Margery Allingham, commenting on her crime solver Albert Campion, wrote, "He did not arrive at this conclusion by the decent process of quiet, logical deduction, nor yet by the blinding flash of glorious intuition, but by the shoddy, untidy process halfway between the two by which one usually gets to know things."
It is, of course, better to draw conclusions from logical deduction. In this deal, South is in four hearts. West leads the spade nine. How should East deduce the correct defense?
North made a game-invitational limit raise, showing four or more hearts, 10-12 support points (here, all high-card points, no short-suit points) and eight losers (here, two in each suit).
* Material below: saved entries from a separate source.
F 6.207 1.847 6.006
F 2.45 10.017 6.001
F 8.243 10.016 6
F 1.438 5.93 6.186
F 7.235 5.929 6.186
F 4.337 5.929 6.371
F 10.134 5.93 6.371
Ga 0.072 5.023 7.224
Ga 5.868 5.022 7.224
Ga 2.802 6.839 7.224
Ga 8.6 6.838 7.224
F 1.545 0.019 7.572
F 7.342 0.02 7.572
Ga 1.18 1.976 7.566
Ga 6.975 1.976 7.567
O 1.456 3.825 7.609
F 4.438 3.794 7.647
O 7.253 3.825 7.608
F 10.237 3.793 7.646
O 1.418 8.035 7.608
O 7.216 8.034 7.609
F -1.565 8.067 7.646
F 4.232 8.066 7.645
Ga 1.692 9.885 7.566
Ga 7.489 9.884 7.566
F 1.327 11.842 7.574
F 7.126 11.844 7.573
O 0.003 5.939 8.832
O 2.871 5.923 8.832
O 5.801 5.938 8.832
O 8.669 5.922 8.832
O 2.711 2.022 8.922
O 8.508 2.022 8.923
Ga 2.882 4.02 8.894
Ga 8.68 4.019 8.893
Ga -0.009 7.841 8.893
Ga 5.79 7.84 8.894
O 0.161 9.838 8.921
O 5.959 9.839 8.92
Ga 4.268 1.071 9.055
Ga 10.066 1.071 9.054
O 0.104 1.823 9.086
O 5.9 1.823 9.087
O 2.77 10.037 9.085
O 8.567 10.038 9.085
Ga -1.396 10.79 9.053
Ga 4.402 10.79 9.053
Ga -0.045 4.864 10.34
Ga 5.755 4.852 10.329
Ga 2.9 7.008 10.327
Ga 8.719 7.004 10.327
O 4.151 3.969 10.376
O 9.946 3.985 10.384
O -1.282 7.9 10.377
O 4.518 7.872 10.376
O 1.527 3.856 10.469
O 7.331 3.862 10.465
O 1.338 8.013 10.458
O 7.135 8.005 10.487
Ga 1.511 10.025 10.543
Ga 7.341 9.991 10.542
O 10.054 0.04 10.575
O 4.263 0.082 10.607
Ga 1.345 1.846 10.556
Ga 7.127 1.878 10.573
O -1.409 11.783 10.597
O 4.42 11.82 10.564
Ga 2.958 4.074 11.878
Ga 8.777 4.077 11.912
O 5.844 5.834 11.905
O 0.049 5.895 11.885
O 2.832 5.99 11.876
O 8.644 6.012 11.883
Ga 5.673 7.739 11.887
Ga -0.091 7.806 11.899
O 0.123 1.97 12.04
O 2.755 2.09 11.996
O 8.564 2.087 11.979
O 0.102 9.777 11.958
O 5.858 9.769 11.96
O 2.749 9.879 12.024
Ga 10.116 1.094 12.093
O 5.955 1.945 12.079
O 8.488 9.914 12.113
Ga 4.305 10.821 12.092
Ga 4.335 1.097 12.194
Ga -1.47 10.768 12.164
O 4.186 4.036 13.376
O 10.044 4.09 13.388
Ga 5.839 4.759 13.424
Ga 2.857 6.974 13.433
Ga 8.675 7.017 13.414
O 4.487 7.776 13.4
O -1.346 7.906 13.39
Ga 7.104 10.01 13.434
Ga 1.317 1.904 13.526
O 1.571 3.904 13.521
O 7.468 3.952 13.474
Ga 0.044 4.924 13.45
O 1.304 7.948 13.502
Ga 1.567 9.936 13.503
O 10.117 0.033 13.606
Ga 7.136 1.89 13.634
O 7.12 7.985 13.566
O -1.472 11.848 13.634
O 1.381 11.841 13.645
O 4.356 11.816 13.63
F -0.127 2.114 14.848
F 5.798 2.375 14.77
Ga 3.066 3.784 14.821
F 3.033 9.707 14.848
O 2.623 1.946 14.945
O 8.573 2.099 14.89
Ga 8.902 3.959 14.869
F 2.858 5.846 14.859
F 5.89 5.896 14.869
F 8.604 5.934 14.885
F 0.089 6.057 14.873
Ga 5.64 7.875 14.882
Ga -0.227 8.111 14.892
O 5.957 9.766 14.902
O 0.284 9.892 14.863
Ga -0.064 11.772 14.888
Ga 9.996 1.03 15.187
Ga 4.483 10.809 15.191
F 9.731 4.072 16.401
F 4.88 7.779 16.443
F -1.133 7.881 16.355
F 10.312 0.024 16.551
F 3.283 3.963 16.568
F 4.264 11.743 16.621
F -0.595 11.834 16.615
H 5.11 1.463 16.86
H 0.473 3.206 17.181
Ga 2.667 1.927 17.304
C 4.499 1.552 17.76
C 0.899 2.456 17.847
H 0.242 1.586 17.872
H 4.569 0.621 18.323
H 4.909 2.366 18.357
H 0.942 2.889 18.848

A slab (2 C, 30 F, 48 Ga, 6 H and 56 O atoms), relaxed in r2SCAN+rVV10 with the first 48 atoms held:
142
Lattice="11.595 0 0 -2.9132 11.8541 0 0 0 30" pbc="T T F"
F 0.421 1.846 6.002
F 6.207 1.847 6.006
F 2.45 10.017 6.001
F 8.243 10.016 6
F 1.438 5.93 6.186
F 7.235 5.929 6.186
F 4.337 5.929 6.371
F 10.134 5.93 6.371
Ga 0.072 5.023 7.224
Ga 5.868 5.022 7.224
Ga 2.802 6.839 7.224
Ga 8.6 6.838 7.224
F 1.545 0.019 7.572
F 7.342 0.02 7.572
Ga 1.18 1.976 7.566
Ga 6.975 1.976 7.567
O 1.456 3.825 7.609
F 4.438 3.794 7.647
O 7.253 3.825 7.608
F 10.237 3.793 7.646
O 1.418 8.035 7.608
O 7.216 8.034 7.609
F -1.565 8.067 7.646
F 4.232 8.066 7.645
Ga 1.692 9.885 7.566
Ga 7.489 9.884 7.566
F 1.327 11.842 7.574
F 7.126 11.844 7.573
O 0.003 5.939 8.832
O 2.871 5.923 8.832
O 5.801 5.938 8.832
O 8.669 5.922 8.832
O 2.711 2.022 8.922
O 8.508 2.022 8.923
Ga 2.882 4.02 8.894
Ga 8.68 4.019 8.893
Ga -0.009 7.841 8.893
Ga 5.79 7.84 8.894
O 0.161 9.838 8.921
O 5.959 9.839 8.92
Ga 4.268 1.071 9.055
Ga 10.066 1.071 9.054
O 0.104 1.823 9.086
O 5.9 1.823 9.087
O 2.77 10.037 9.085
O 8.567 10.038 9.085
Ga -1.396 10.79 9.053
Ga 4.402 10.79 9.053
Ga -0.031 4.854 10.319
Ga 5.751 4.858 10.328
Ga 2.911 7.011 10.329
Ga 8.713 7.009 10.325
O 4.153 3.971 10.388
O 9.953 3.975 10.373
O -1.286 7.896 10.378
O 4.523 7.886 10.378
Ga 7.115 1.857 10.548
O 7.328 3.848 10.482
O 1.539 3.855 10.459
O 1.334 8.004 10.463
O 7.138 8.006 10.476
O 10.063 0.049 10.578
O 4.279 0.071 10.593
Ga 1.36 1.866 10.565
Ga 1.533 10.013 10.569
Ga 7.332 9.992 10.564
O -1.392 11.808 10.574
O 4.413 11.803 10.584
Ga 2.968 4.067 11.908
Ga 8.78 4.09 11.876
O 0.026 5.879 11.861
O 5.849 5.869 11.882
O 2.844 5.995 11.879
O 8.606 5.996 11.88
Ga -0.097 7.798 11.898
Ga 5.691 7.79 11.902
O 2.783 2.078 12.008
O 8.613 2.078 11.961
O 0.083 9.766 11.976
O 5.895 9.773 11.99
Ga 10.194 1.063 12.107
O 5.973 1.944 12.112
O 0.174 1.971 12.078
O 2.726 9.83 12.065
O 8.501 9.918 12.09
Ga 4.301 10.744 12.097
Ga -1.471 10.778 12.098
Ga 4.342 1.03 12.22
Ga 7.344 1.823 13.425
O 1.595 3.957 13.432
O 4.22 4.013 13.42
O 9.974 4.079 13.383
Ga 0.015 4.849 13.38
Ga 5.814 4.846 13.401
Ga 2.836 7.021 13.407
Ga 8.642 7.014 13.413
O -1.334 7.792 13.395
O 4.475 7.777 13.399
O 7.356 3.869 13.544
O 1.275 7.954 13.532
O 10.079 0.052 13.634
Ga 1.428 1.893 13.575
O 7.091 7.966 13.55
Ga 1.462 10.046 13.576
Ga 7.259 9.999 13.58
O -1.497 11.836 13.598
O 4.349 11.799 13.608
O 4.313 -0.001 13.654
F -0.18 2.127 14.816
O 8.475 2.084 14.904
Ga 3.04 3.939 14.873
Ga 8.836 3.957 14.874
F 0.094 5.913 14.87
F 2.815 5.904 14.874
F 5.892 5.925 14.881
F 8.561 5.908 14.879
Ga -0.193 7.883 14.888
Ga 5.605 7.898 14.893
O 0.135 9.733 14.939
F 2.948 9.734 14.893
O 5.906 9.763 14.9
F 8.755 9.861 14.89
O 2.515 2.182 15.042
Ga -1.251 10.857 15.131
Ga 9.954 1.055 15.21
Ga 4.436 10.801 15.185
H 4.592 0.468 16.279
F 9.659 4.008 16.409
F -1.035 7.731 16.407
F 4.796 7.773 16.43
F 3.758 4.004 16.494
F 10.234 0.111 16.619
F -1.429 11.842 16.575
F 4.306 11.808 16.577
Ga 2.628 1.831 16.991
C 4.28 0.868 17.246
H 0.689 3.467 17.172
H 5.072 1.516 17.62
H 4.157 0.039 17.944
C 1.172 2.764 17.854
H 0.417 2.047 18.182
H 1.528 3.32 18.721

A slab (2 C, 30 F, 48 Ga, 6 H and 56 O atoms), relaxed in r2SCAN+rVV10 with the first 48 atoms held:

East knows that West has led a singleton or high from a doubleton ... but which?
East should ask himself, "If my partner has a singleton, how many spades does that give declarer?" Here, the answer is five. And would South have opened one heart with five spades in his hand? It would have been most unlikely, because with 5-5 in the majors, South would have opened one spade, not one heart.
So East should deduce that his partner has led from a doubleton and should signal encouragement with his spade seven.
South wins, cashes the heart ace, and plays another heart. But West wins with his king, leads his second spade, receives a spade ruff and cashes the diamond ace for down one.
Note finally that declarer does best to call for dummy's spade king at trick one, making it more likely that East will have a reflex reaction and win with his ace.